Initial results indicate that a system of two or more predictors can be jointly evaluated in a way that removes the incentive to manipulate the outcome, in contrast with previous impossibility results for the case of a single predictor. This project aims to extend these initial results, ensure their robustness, and produce empirical evidence that models can be trained to act in the desired way across a wide range of scenarios.

What are this project's goals and how will you achieve them?

Concretely, the goal of this project is to produce a paper containing theoretical and empirical results demonstrating that the incentive for performative prediction can be eliminated by jointly evaluating multiple predictors. Ideally, such a paper could get published at a top ML conference.

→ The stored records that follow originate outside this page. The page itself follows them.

Relaxed surfaces of Ge5Zn3Co8 (Pm-3m)

Miller indices refer to the conventional cell with roughly a = 5.7 Å. A slab's termination, or an adsorbate's site, needn't be the most stable one. Unless it was free, the lattice is the bulk crystal's, which may come from another functional.

A (110) slab (24 Co, 15 Ge and 9 Zn atoms, net moment 18.6 μB), relaxed in r2SCAN with the first 24 atoms held:
48
Lattice="5.7073 0 0 0 8.0713 0 0 0 24.1483" pbc="T T F"
Ge 0 0 5.502
Zn 0 4.036 5.609
Ge 2.854 0 5.781
Co 1.426 1.974 5.789
Co 4.281 1.974 5.789
Ge 2.854 4.036 5.778
Co 1.426 6.098 5.789
Co 4.281 6.098 5.789
Ge 0 1.978 7.735
Ge 0 6.093 7.735
Co 1.4 0 7.789
Co 4.307 0 7.789
Zn 2.854 2.024 7.783
Co 1.372 4.036 7.829
Co 4.336 4.036 7.829
Zn 2.854 6.048 7.783
Zn 0 0 9.796
Ge 2.854 0 9.796
Co 1.399 2.057 9.796
Co 4.308 2.057 9.796
Ge 0 4.036 9.796
Ge 2.854 4.036 9.796
Co 1.399 6.014 9.796
Co 4.308 6.014 9.796
Ge 0 2.012 11.811
Zn 2.854 2.015 11.815
Co 1.397 4.036 11.752
Co 4.31 4.036 11.752
Ge 0 6.06 11.811
Zn 2.854 6.056 11.815
Co 1.405 0 11.854
Co 4.302 0 11.854
Ge 0 0 13.819
Co 1.399 1.994 13.823
Co 4.308 1.994 13.823
Zn 0 4.036 13.778
Ge 2.854 4.036 13.8
Co 1.399 6.077 13.823
Co 4.308 6.077 13.823
Ge 2.854 0 13.87
Co 1.355 0 15.731
Co 4.352 0 15.731
Co 1.438 4.036 15.763
Co 4.269 4.036 15.763
Ge 0 2.043 15.954
Zn 2.854 1.971 16.033
Ge 0 6.028 15.954
Zn 2.854 6.101 16.033

A (110) slab with H added as an adsorbate (48 Co, 30 Ge, 1 H and 18 Zn atoms, net moment 34.2 μB), relaxed in r2SCAN with the first 48 atoms held:
97
Lattice="5.7073 8.0713 0 -5.7073 8.0713 0 0 0 24.1483" pbc="T T F"
Ge 0 0 5.502
Ge 0 8.071 5.502
Zn 0 4.036 5.609
Zn 0 12.107 5.609
Ge -2.854 4.036 5.778
Ge 2.854 4.036 5.778
Co -4.281 6.098 5.789
Co -1.426 6.098 5.789
Co 1.426 6.098 5.789
Co 4.281 6.098 5.789
Ge -2.854 8.071 5.781
Ge 2.854 8.071 5.781
Co -4.281 10.045 5.789
Co -1.426 10.045 5.789
Co 1.426 10.045 5.789
Co 4.281 10.045 5.789
Ge 0 1.978 7.735
Ge 0 6.093 7.735
Ge 0 10.049 7.735
Ge 0 14.165 7.735
Co -1.372 4.036 7.829
Co 1.372 4.036 7.829
Zn -2.854 6.048 7.783
Zn 2.854 6.048 7.783
Co -4.307 8.071 7.789
Co -1.4 8.071 7.789
Co 1.4 8.071 7.789
Co 4.307 8.071 7.789
Zn -2.854 10.095 7.783
Zn 2.854 10.095 7.783
Co -1.372 12.107 7.829
Co 1.372 12.107 7.829
Zn 0 0 9.796
Co -1.399 2.057 9.796
Co 1.399 2.057 9.796
Ge -2.854 4.036 9.796
Ge 0 4.036 9.796
Ge 2.854 4.036 9.796
Co -1.399 6.014 9.796
Co 1.399 6.014 9.796
Ge -2.854 8.071 9.796
Zn 0 8.071 9.796
Ge 2.854 8.071 9.796
Co -1.399 10.128 9.796
Co 1.399 10.128 9.796
Ge 0 12.107 9.796
Co -1.399 14.086 9.796
Co 1.399 14.086 9.796
Ge 0.003 2.016 11.81
Co -1.401 4.036 11.764
Co 1.403 4.036 11.759
Zn -2.854 6.055 11.808
Ge 0.003 6.055 11.81
Zn 2.854 6.054 11.807
Zn -2.854 10.088 11.807
Ge -0.003 10.087 11.81
Zn 2.854 10.088 11.808
Co -1.403 12.107 11.759
Co 1.401 12.107 11.764
Ge -0.003 14.127 11.81
Co -4.302 8.076 11.851
Co -1.405 8.076 11.851
Co 1.405 8.066 11.851
Co 4.302 8.066 11.851
Ge 0 0 13.818
Co -1.393 1.984 13.797
Ge -2.854 4.036 13.842
Zn 0.012 4.036 13.809
Ge 2.854 4.036 13.81
Co -1.393 6.088 13.797
Co 1.417 6.085 13.815
Co 4.29 6.085 13.815
Ge 0 8.071 13.818
Co -4.29 10.057 13.815
Co -1.417 10.057 13.815
Co 1.393 10.055 13.797
Zn -0.012 12.107 13.809
Co 1.393 14.159 13.797
Ge -2.854 8.059 13.869
Ge 2.854 8.084 13.869
Co -4.359 8.06 15.74
Co -1.349 8.06 15.74
Co 1.349 8.082 15.74
Co 4.359 8.082 15.74
Co -1.421 4.036 15.769
Co 1.448 4.036 15.797
Co -1.448 12.107 15.797
Co 1.421 12.107 15.769
Ge 0 2.065 15.922
Ge 0 6.007 15.922
Ge 0 10.136 15.922
Ge 0 14.078 15.922
Zn -2.854 6.076 16.012
Zn 2.854 6.124 16.004
Zn -2.854 10.019 16.004
Zn 2.854 10.067 16.012
H 2.854 4.036 16.7

Relaxed structures: P-3m1 PtSe2(0001) on P63/mmc Pm(0001)

1 cell of PtSe2(0001) on 1 of Pm(0001), with [1-210] along [11-20]; the film is strained by −1.9% and −1.9% in the plane and +2.9% along its normal. The learned potential PET-MAD placed the film on the substrate, for up to three pairs of terminations. DFT then relaxed up to 6 Å on each side of the interface, with the rest of the substrate held and the rest of the film rigid, and the same atoms of each slab alone.

The interface (4 Pm, 3 Pt and 6 Se atoms), relaxed in r2SCAN+rVV10:
13
Lattice="3.6605 0 0 -1.8302 3.1701 0 0 0 38.4" pbc="T T F"
Pm 0.015 2.107 6.894
Pm -1.811 3.161 9.752
Pm 1.825 1.003 12.727
Pm -0.148 2.176 15.755
Se 3.495 0.075 17.797
Pt -0.17 2.194 19.298
Se 1.655 1.141 20.615
Se 3.48 0.088 23.332
Pt -0.18 2.2 24.677
Se 1.65 1.144 26.022
Se 3.482 0.09 28.78
Pt -0.177 2.205 30.107
Se 1.653 1.149 31.456

The strained slab of P-3m1 PtSe2(0001) alone (3 Pt and 6 Se atoms), relaxed in r2SCAN+rVV10:
9
Lattice="3.6605 0 0 -1.8302 3.1701 0 0 0 26.88" pbc="T T F"
Se 3.451 0.228 6.66
Pt -0.209 2.342 8.011
Se 1.62 1.286 9.338
Se 3.447 0.231 12.096
Pt -0.213 2.344 13.441
Se 1.617 1.287 14.787
Se 3.45 0.234 17.545
Pt -0.209 2.349 18.871
Se 1.621 1.292 20.22
Relaxed structures: ZnSnAs2

The crystal structure of ZnSnAs2 was changed from I-42d to P-4m2 or R3m. The composition was held, and the atoms and the lattice relaxed within each structure's symmetry.

ZnSnAs2 (I-42d), relaxed in HSE12s (our DFT code):
{"group": "I-42d", "cell": {"a": 5.885, "c": 11.781}, "sites": [["As", "8d", 0.2318, 0.75, 0.125], ["Sn", "4b", 0, 0, 0.5], ["Zn", "4a", 0, 0, 0]]}

ZnSnAs2 (I-42d), relaxed in vdW-DF-C09 (SIESTA):
{"group": "I-42d", "cell": {"a": 5.875, "c": 11.836}, "sites": [["As", "8d", 0.2227, 0.75, 0.125], ["Sn", "4b", 0, 0, 0.5], ["Zn", "4a", 0, 0, 0]]}

ZnSnAs2 (P-4m2), relaxed in HSE12s (our DFT code):
{"group": "P-4m2", "cell": {"a": 4.167, "c": 5.863}, "sites": [["As", "2g", 0, 0.5, 0.2292], ["Sn", "1c", 0.5, 0.5, 0.5], ["Zn", "1a", 0, 0, 0]]}

ZnSnAs2 (P-4m2), relaxed in HSE06 (our DFT code):
{"group": "P-4m2", "cell": {"a": 4.17, "c": 5.859}, "sites": [["As", "2g", 0, 0.5, 0.228], ["Sn", "1c", 0.5, 0.5, 0.5], ["Zn", "1a", 0, 0, 0]]}

ZnSnAs2 (R3m), relaxed in HSE12s (our DFT code):
{"group": "R3m", "cell": {"a": 4.164, "c": 20.414}, "sites": [["As", "3a", 0, 0, 0.3562], ["As", "3a", 0, 0, 0.8713], ["Sn", "3a", 0, 0, 0.4815], ["Zn", "3a", 0, 0, 0.0001]]}

ZnSnAs2 (R3m), relaxed in HSE06 (our DFT code):
{"group": "R3m", "cell": {"a": 4.164, "c": 20.411}, "sites": [["As", "3a", 0, 0, 0.1284], ["As", "3a", 0, 0, 0.6442], ["Sn", "3a", 0, 0, 0.5186], ["Zn", "3a", 0, 0, 0.9998]]}

ZnSnAs2 (R3m), relaxed in vdW-DF-C09 (SIESTA):
{"group": "R3m", "cell": {"a": 4.173, "c": 20.276}, "sites": [["As", "3a", 0, 0, 0.353], ["As", "3a", 0, 0, 0.8738], ["Sn", "3a", 0, 0, 0.4813], ["Zn", "3a", 0, 0, 0.0009]]}

Relaxed structures: ZrTiO4

The amount of Nb in ZrTiO4 was varied, by putting it in place of one Ti atom in cells of 48 and 24 atoms. In each cell the atoms and the lattice relaxed.

Nb substituting for Ti in ZrTiO4 (Pmma), 12.5% Nb, spin-polarized, relaxed in PBEsol (VASP):
{"group": "Fmm2", "cell": {"a": 7.815, "b": 15.582, "c": 20.297}, "sites": [["Nb", "4a", 0, 0, 0.8052], ["O", "4a", 0, 0, 0.2097], ["O", "4a", 0, 0, 0.4034], ["O", "4a", 0, 0, 0.7087], ["O", "4a", 0, 0, 0.9061], ["O", "8b", 0.25, 0.25, 0.0963], ["O", "8b", 0.25, 0.25, 0.29], ["O", "8c", 0, 0.124, 0.8261], ["O", "8c", 0, 0.1241, 0.5394], ["O", "8c", 0, 0.1247, 0.3247], ["O", "8c", 0, 0.1272, 0.0395], ["O", "8c", 0, 0.2495, 0.4039], ["O", "8c", 0, 0.2497, 0.2105], ["O", "8d", 0.2449, 0, 0.0953], ["O", "8d", 0.249, 0, 0.2891], ["O", "16e", 0.2497, 0.1251, 0.461], ["O", "16e", 0.2499, 0.1247, 0.6748], ["Ti", "4a", 0, 0, 0.306], ["Ti", "8b", 0.25, 0.25, 0.1947], ["Ti", "8c", 0, 0.2462, 0.3054], ["Ti", "8d", 0.2448, 0, 0.1913], ["Zr", "8c", 0, 0.1249, 0.4321], ["Zr", "8c", 0, 0.1267, 0.9331], ["Zr", "16e", 0.2498, 0.1258, 0.5687]]}

Nb substituting for Ti in ZrTiO4 (Pmma), 25% Nb, spin-polarized, relaxed in PBEsol (VASP):
24
Lattice="3.9046 0 -3.9271 3.9046 0 3.9271 -3.9046 -10.1461 0" pbc="T T T"
Zr -0.018 -8.799 -2.945
Nb 1.952 -6.175 -2.945
O 1.952 -4.232 -2.945
O 3.847 -0.808 -2.945
O 0 -9.357 -0.982
O 1.952 -5.876 -0.971
O 0 -3.538 -0.982
O 3.905 -3.538 -0.982
O 5.857 -1.93 -1.047
Zr 3.905 -1.395 -0.982
Ti 1.952 -3.898 -0.936
O 1.952 -1.93 -0.916
Zr 0.018 -8.799 0.982
O -1.952 -8.243 0.982
O 1.952 -8.204 0.982
O -0.007 -6.616 0.982
O 3.912 -6.616 0.982
Ti 1.952 -6.204 0.982
O 1.952 -4.26 0.982
O 3.963 -0.808 0.982
O 0 -9.357 2.945
O 1.952 -5.876 2.935
Ti 1.952 -3.898 2.899
Zr 3.905 -1.395 2.945
Relaxed structures: Sc4Pd2AuGa

In Sc4Pd2AuGa, one Ga atom in 4 was replaced by Zn or Sn. All runs used one cell of 32 atoms, in which the atoms and the lattice relaxed.

Sc4Pd2AuGa (R-3m), relaxed in PBEsol:
{"group": "R-3m", "cell": {"a": 4.665, "c": 23.019}, "sites": [["Au", "3a", 0, 0, 0], ["Ga", "3b", 0, 0, 0.5], ["Pd", "6c", 0, 0, 0.244], ["Sc", "6c", 0, 0, 0.124], ["Sc", "6c", 0, 0, 0.375]]}

Zn substituting for Ga in Sc4Pd2AuGa (R-3m), 1 in 4, relaxed in r2SCAN:
{"group": "R-3m", "cell": {"a": 9.405, "c": 23.199}, "sites": [["Au", "3a", 0, 0, 0], ["Au", "9e", 0, 0.5, 0], ["Ga", "9d", 0, 0.5, 0.5], ["Pd", "6c", 0, 0, 0.2433], ["Pd", "18h", 0.0004, 0.5002, 0.2442], ["Sc", "6c", 0, 0, 0.124], ["Sc", "6c", 0, 0, 0.3752], ["Sc", "18h", 0.0002, 0.5001, 0.375], ["Sc", "18h", 0.0015, 0.5007, 0.1242], ["Zn", "3b", 0, 0, 0.5]]}

Zn substituting for Ga in Sc4Pd2AuGa (R-3m), 1 in 4, relaxed in PBEsol:
{"group": "R-3m", "cell": {"a": 9.329, "c": 22.996}, "sites": [["Au", "3b", 0, 0, 0.5], ["Au", "9d", 0, 0.5, 0.5], ["Ga", "9e", 0, 0.5, 0], ["Pd", "6c", 0, 0, 0.2564], ["Pd", "18h", 0.0003, 0.5002, 0.2553], ["Sc", "6c", 0, 0, 0.1248], ["Sc", "6c", 0, 0, 0.3759], ["Sc", "18h", 0.0004, 0.5002, 0.875], ["Sc", "18h", 0.0015, 0.5007, 0.6243], ["Zn", "3a", 0, 0, 0]]}

Sn substituting for Ga in Sc4Pd2AuGa (R-3m), 1 in 4, relaxed in r2SCAN:
{"group": "R-3m", "cell": {"a": 9.448, "c": 23.297}, "sites": [["Au", "3a", 0, 0, 0], ["Au", "9e", 0, 0.5, 0], ["Ga", "9d", 0, 0.5, 0.5], ["Pd", "6c", 0, 0, 0.2446], ["Pd", "18h", 0.0025, 0.5013, 0.7573], ["Sc", "6c", 0, 0, 0.1238], ["Sc", "6c", 0, 0, 0.3715], ["Sc", "18h", 0.0025, 0.5012, 0.6251], ["Sc", "18h", 0.0079, 0.504, 0.8773], ["Sn", "3b", 0, 0, 0.5]]}

Sn substituting for Ga in Sc4Pd2AuGa (R-3m), 1 in 4, relaxed in PBEsol:
{"group": "R-3m", "cell": {"a": 9.368, "c": 23.098}, "sites": [["Au", "3b", 0, 0, 0.5], ["Au", "9d", 0, 0.5, 0.5], ["Ga", "9e", 0, 0.5, 0], ["Pd", "6c", 0, 0, 0.2552], ["Pd", "18h", 0.0021, 0.5011, 0.257], ["Sc", "6c", 0, 0, 0.1284], ["Sc", "6c", 0, 0, 0.3762], ["Sc", "18h", 0.0024, 0.5012, 0.1251], ["Sc", "18h", 0.0077, 0.5039, 0.3772], ["Sn", "3a", 0, 0, 0]]}
Relaxed surfaces of YPtIn (Pnma)

Miller indices refer to the conventional cell with roughly a = 7.2 Å, b = 4.5 Å, c = 8.2 Å. A slab's termination, or an adsorbate's site, needn't be the most stable one. Unless it was free, the lattice is the bulk crystal's, which may come from another functional.

A (210) slab (16 In, 16 Pt and 16 Y atoms), relaxed in r2SCAN:
48
Lattice="8.2539 0 0 0 11.4341 0 0 0 25.0028" pbc="T T F"
Pt 5.186 0.4 7.961
Y 6.705 3.058 8.046
Pt 7.195 6.117 7.961
Y 5.676 8.775 8.046
In 4.528 5.519 8.066
In 7.853 11.236 8.066
In 3.478 2.574 8.237
In 0.649 8.291 8.237
Y 1.464 5.153 8.905
Y 2.663 10.87 8.905
Pt 0.932 2.064 9.098
Pt 3.195 7.781 9.098
Pt 5.11 3.755 10.426
Pt 7.271 9.472 10.426
Y 5.61 0.784 10.614
Y 6.771 6.501 10.614
In 7.736 3.338 11.045
In 4.645 9.056 11.045
In 0.51 0.239 11.223
In 3.617 5.956 11.223
Y 2.63 2.807 11.578
Y 1.497 8.524 11.578
Pt 0.969 5.561 11.809
Pt 3.158 11.278 11.809
Pt 7.285 1.558 13.193
Pt 5.096 7.275 13.193
Y 5.624 4.312 13.425
Y 6.757 10.03 13.425
In 4.637 1.163 13.78
In 7.744 6.88 13.78
In 0.518 3.781 13.958
In 3.609 9.498 13.958
Y 1.483 0.618 14.389
Y 2.644 6.335 14.389
Pt 3.144 3.364 14.577
Pt 0.983 9.081 14.577
Pt 7.322 5.055 15.905
Pt 5.059 10.772 15.905
Y 6.79 1.967 16.098
Y 5.591 7.684 16.098
In 4.776 4.545 16.766
In 7.605 10.262 16.766
In 3.726 1.601 16.937
In 0.401 7.318 16.937
Pt 1.059 1.002 17.041
Y 1.549 4.061 16.956
Pt 3.068 6.719 17.041
Y 2.578 9.778 16.956

A (101) slab (8 In, 8 Pt and 8 Y atoms), relaxed in r2SCAN:
24
Lattice="4.5111 0 0 0 10.8382 0 0 0 25.0831" pbc="T T F"
In 1.128 2.133 7.769
In 1.128 6.52 8.164
Pt 3.383 8.05 8.195
Y 3.383 4.179 8.782
Y 1.128 9.789 9.003
Pt 3.383 1.304 9.106
Pt 1.128 4.94 10.522
Y 3.383 7.3 10.73
Y 1.128 2.093 11.026
In 3.383 10.535 11.33
Pt 1.128 9.01 11.836
In 3.383 4.36 12.125
In 1.128 6.478 12.958
Pt 3.383 1.828 13.247
In 1.128 0.303 13.753
Y 3.383 8.746 14.057
Y 1.128 3.539 14.353
Pt 3.383 5.898 14.561
Pt 1.128 9.534 15.978
Y 3.383 1.049 16.08
Y 1.128 6.659 16.301
Pt 1.128 2.788 16.888
In 3.383 4.318 16.919
In 3.383 8.706 17.314

A (110) slab (12 In, 12 Pt and 12 Y atoms), relaxed in r2SCAN:
36
Lattice="8.348 0 0 0 8.2539 0 0 0 26.6896" pbc="T T F"
Pt 7.24 5.33 8.101
In 8.306 7.838 8.062
Y 0.005 2.734 8.674
Y 4.954 6.829 8.883
In 5.342 3.564 8.969
Pt 2.118 7.292 9.647
Pt 6.21 1.041 9.688
In 2.628 4.623 9.682
Y 3.326 1.503 10.432
Y 7.853 5.663 10.712
In 0.257 0.556 11.117
Pt 0.87 3.224 11.373
Pt 4.946 5.116 11.431
In 5.616 7.74 11.893
Y 6.292 2.668 12.253
Y 2.52 6.752 12.475
In 3.195 3.618 12.946
Pt 3.801 0.972 13.339
Pt 8.019 7.282 13.35
In 0.278 4.636 13.743
Y 0.952 1.502 14.215
Y 5.528 5.586 14.437
In 6.204 0.514 14.796
Pt 6.875 3.138 15.259
Pt 2.602 5.03 15.316
In 3.215 7.698 15.572
Y 3.968 2.591 15.978
Y 0.147 6.751 16.258
Pt 1.355 0.962 17.042
In 0.845 3.631 17.008
Pt 5.611 7.213 17.002
In 6.479 4.69 17.72
Y 6.867 1.425 17.806
Y 3.467 5.52 18.015
In 3.515 0.416 18.628
Pt 4.58 2.924 18.588

A (001) slab (8 In, 8 Pt and 8 Y atoms), relaxed in r2SCAN:
24
Lattice="4.5111 0 0 0 7.0241 0 0 0 30.6583" pbc="T T F"
Y 1.128 3.772 7.843
Pt 3.383 1.971 8.341
In 3.383 6.083 8.432
In 1.128 0.958 9.538
Pt 1.128 5.297 10.159
Y 3.383 3.331 10.658
Y 3.383 6.78 11.774
Pt 1.128 1.691 12.265
In 1.128 4.486 12.777
In 3.383 2.414 13.784
Pt 3.383 5.202 14.238
Y 1.128 0.16 14.716
Y 1.128 3.672 15.942
Pt 3.383 1.69 16.421
In 3.383 5.926 16.875
In 1.128 0.974 17.882
Pt 1.128 5.203 18.393
Y 3.383 3.268 18.884
Y 3.383 6.843 20.001
Pt 1.128 1.785 20.499
In 1.128 4.47 21.12
In 3.383 2.571 22.226
Pt 3.383 5.483 22.317
Y 1.128 0.26 22.816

More broadly, the goal of this project is to create a technique that improves the safety of powerful predictive models, and disseminate information about it to the research community. By doing so this project would reduce the risk from predictive models and increase the chance that leading AI companies focus on predictive models over more dangerous general systems.

Specific components of this paper include:

Comparing the behavior of a single model to the behavior of a jointly evaluated pair of models in an environment where performative prediction is possible
Building a theoretical model proving which conditions are necessary to avoid performative prediction when predictors have access to different information
Running experiments to test predictor behavior under incomplete information, including both the above theoretical model and setups without a closed-form solution
Extending the results to prediction and decision markets, including training models to be market makers
Exploring other possibilities opened up by jointly evaluating predictors, such as eliciting honest reports on predictor uncertainty

How will this funding be used?

The funding will pay for four months of my salary, from which I will pay the costs of running experiments and office space.

Who is on your team and what's your track record on similar projects?

I would be the only researcher receiving funding from this project. However, I may collaborate with Johannes Treutlein, a PhD student at UC Berkeley. We have previously worked together on two related papers, Condition Predictive Models: Risks and Strategies, as well as Incentivizing honest performative predictions with proper scoring rules. We have also written well received Alignment Forum posts on the Underspecification of Oracle AI, and the initial results for this project.

It is possible that I will be mentoring undergraduate or junior AI safety researchers while working on this project, in which case I could involve them in running experiments.

What are the most likely causes and outcomes if this project fails? (premortem)

The best failure mode would be conclusive negative results, in which case I could publicize them and share the lessons learned from the process. A more likely failure scenario is inconclusive results, where the system cannot be shown to work, but the possibility remains open that it could under a different setup. These failure modes could result from the theory being mathematically intractable, experimental results contradicting the theory, or from me as a researcher missing possible solutions to problems that arise.

What other funding are you or your project getting?

I currently have an application under evaluation at the Long-Term Future Fund (LTFF) to fund this project for three months. Between Manifund and the LTFF, I would not take more than four months of funding, as I believe that should be sufficient to finish the project.